TV past its prime
Lately I’m thinking … about how bad the Emmy’s are on television. I know I shouldn’t be surprised but I was last night astonished — shocked, even — by the extent of the self-congratulation. These people actually believe that television is currently our most effective medium. (One TV exec said this explicitly in a speech — TV is “the most important medium for bringing people together,” he announced — that was perhaps the most uninteresting thing I’ve ever seen on the tube, and that’s saying something.) Gee, in this view the television people are at least five or six years out of date in their thinking. Yet haven’t these been the medium-changing years? Their ignorance is their only willful quality.

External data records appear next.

{"compound": "monoclinic SSbTl", "space_group": "Pm, No. 6", "system": "absolute temperature 300 K", "method": "ML-r2SCAN+rVV10", "four phonon percent of heat carrying phonons scattering": 21.8}
{"compound": "trigonal Hf5O12Tl4", "space_group": "P-3, No. 147", "system": "absolute temperature 300 K", "method": "ML-r2SCAN+rVV10", "four phonon percent of heat carrying phonons scattering": 16.9}
{"compound": "Zn3SiO5", "space_group": "R3m", "system": "at 300 K", "method": "ML-r²SCAN", "four phonon percent of heat carrying phonons scattering": 13.8}
{"compound": "monoclinic Br4CrNa2", "space_group": "C2/m, No. 12", "system": "absolute temperature 300 K", "method": "ML-r2SCAN+U+rVV10", "four phonon percent of heat carrying phonons scattering": 15.8}
{"compound": "Be12Zn3Se10S5", "space_group": "Cmcm", "system": "at 300 K", "method": "ML-r2SCAN+rVV10", "four phonon percent of heat carrying phonons scattering": 5.03}
{"compound": "monoclinic CsS8V5", "space_group": "Cm, No. 8", "system": "absolute temperature 300 K", "method": "ML-r²SCAN", "four phonon percent of heat carrying phonons scattering": 4.77}
{"compound": "tetragonal AlBiN2", "space_group": "I-42d, No. 122", "system": "absolute temperature 300 K", "method": "ML-r²SCAN", "four phonon percent of heat carrying phonons scattering": 7.2}
{"compound": "SrS3", "space_group": "P-421m", "system": "at 300 K", "method": "ML-r²SCAN", "four phonon percent of heat carrying phonons scattering": 10.5}
{"compound": "monoclinic AlCr2O12P4S3", "space_group": "C2/c, No. 15", "system": "absolute temperature 300 K", "method": "ML-r2SCAN+U", "four phonon percent of heat carrying phonons scattering": 14.6}
{"compound": "monoclinic Ba3Ca2N6Si2", "space_group": "C2/c, No. 15", "system": "absolute temperature 300 K", "method": "ML-r²SCAN", "four phonon percent of heat carrying phonons scattering": 6.6}
{"compound": "monoclinic O3PSb", "space_group": "P21/c, No. 14", "system": "absolute temperature 300 K", "method": "ML-r2SCAN+rVV10", "four phonon percent of heat carrying phonons scattering": 19.4}
{"compound": "rhombohedral K3MgMnO6", "space_group": "R-3c, No. 167", "system": "absolute temperature 300 K", "method": "ML-r2SCAN+U", "four phonon percent of heat carrying phonons scattering": 7.2}
{"compound": "orthorhombic La2SrTe4", "space_group": "Imma, No. 74", "system": "absolute temperature 300 K", "method": "ML-r2SCAN+rVV10", "four phonon percent of heat carrying phonons scattering": 7.9}
{"compound": "tetragonal SrTe3", "space_group": "P-421m, No. 113", "system": "absolute temperature 300 K", "method": "ML-r²SCAN", "four phonon percent of heat carrying phonons scattering": 10.6}
{"compound": "cubic K4PtSn3", "space_group": "P-43n, No. 218", "system": "absolute temperature 300 K", "method": "ML-r²SCAN", "four phonon percent of heat carrying phonons scattering": 12.6}
{"compound": "Pb3MgMnO6", "space_group": "Pbcn", "system": "at 300 K", "method": "ML-r2SCAN+U", "four phonon percent of heat carrying phonons scattering": 9.5}
{"compound": "monoclinic CsGeORbSSe", "space_group": "C2/m, No. 12", "system": "absolute temperature 300 K", "method": "ML-r²SCAN", "four phonon percent of heat carrying phonons scattering": 19.6}
{"compound": "Cs2NpB2O7", "space_group": "C2/c", "system": "at 300 K", "method": "ML-r²SCAN", "four phonon percent of heat carrying phonons scattering": 23.6}
{"compound": "triclinic AgCd7Cl24Tc2", "space_group": "P-1, No. 2", "system": "absolute temperature 300 K", "method": "ML-r2SCAN+rVV10", "four phonon percent of heat carrying phonons scattering": 16.7}
{"compound": "Fe2MoO6", "space_group": "C2", "system": "at 300 K", "method": "ML-r²SCAN", "four phonon percent of heat carrying phonons scattering": 25.9}
{"compound": "tetragonal AgCoF6Fe", "space_group": "P42nm, No. 102", "system": "absolute temperature 300 K", "method": "ML-r2SCAN+U", "four phonon percent of heat carrying phonons scattering": 15.5}
{"compound": "tetragonal CoF6FeHg", "space_group": "P42nm, No. 102", "system": "absolute temperature 300 K", "method": "ML-r2SCAN+U", "four phonon percent of heat carrying phonons scattering": 16.8}
{"compound": "monoclinic MgS3Zr", "space_group": "P21/m, No. 11", "system": "absolute temperature 300 K", "method": "ML-r2SCAN+rVV10", "four phonon percent of heat carrying phonons scattering": 6.0}
{"compound": "monoclinic tribarium silicate", "space_group": "Cm, No. 8", "system": "absolute temperature 300 K", "method": "ML-r²SCAN", "four phonon percent of heat carrying phonons scattering": 20.8}
{"compound": "SrCoO2", "space_group": "Pca21", "system": "at 300 K", "method": "ML-r²SCAN", "four phonon percent of heat carrying phonons scattering": 7.9}
{"compound": "tetragonal CaSe2", "space_group": "I4/mcm, No. 140", "system": "absolute temperature 300 K", "method": "ML-r2SCAN+rVV10", "four phonon percent of heat carrying phonons scattering": 7.8}
{"compound": "orthorhombic AsGeIn", "space_group": "Imm2, No. 44", "system": "absolute temperature 300 K", "method": "ML-r²SCAN", "four phonon percent of heat carrying phonons scattering": 13.0}
{"compound": "Mg3(BO3)2", "space_group": "Pnnm", "system": "at 300 K", "method": "ML-r²SCAN", "four phonon percent of heat carrying phonons scattering": 4.65}
{"compound": "orthorhombic La2O2S3Si", "space_group": "Pnma, No. 62", "system": "absolute temperature 300 K", "method": "ML-r²SCAN", "four phonon percent of heat carrying phonons scattering": 5.57}
{"compound": "K3NaGa4O8", "space_group": "R-3", "system": "at 300 K", "method": "ML-r²SCAN", "four phonon percent of heat carrying phonons scattering": 16.9}
{"compound": "FeAlGe2O7", "space_group": "P-1", "system": "at 300 K", "method": "ML-r2SCAN+U", "four phonon percent of heat carrying phonons scattering": 4.19}
{"compound": "monoclinic AlGeS3", "space_group": "C2/m, No. 12", "system": "absolute temperature 300 K", "method": "ML-r2SCAN+rVV10", "four phonon percent of heat carrying phonons scattering": 6.2}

Tim Carmody adds: “It was also bizarre to watch the Academy on the one hand honor Tommy Smothers for political insouciance and to watch everyone, EVERYONE, not just presenters, skirt anything resembling a direct political comment. We had bizarre claims about how The West Wing “was a nonpartisan exploration of politics,” purely formal invocations to vote or speak truth to power, joking denunications of ugliness in political advertising, and oblique references to John Adams as a time when politicians could express complex ideas in full sentences. It was as though if anyone spoke the words Obama or McCain or Bush, the TV shock troops would have descended on the stage and the screen would go black.”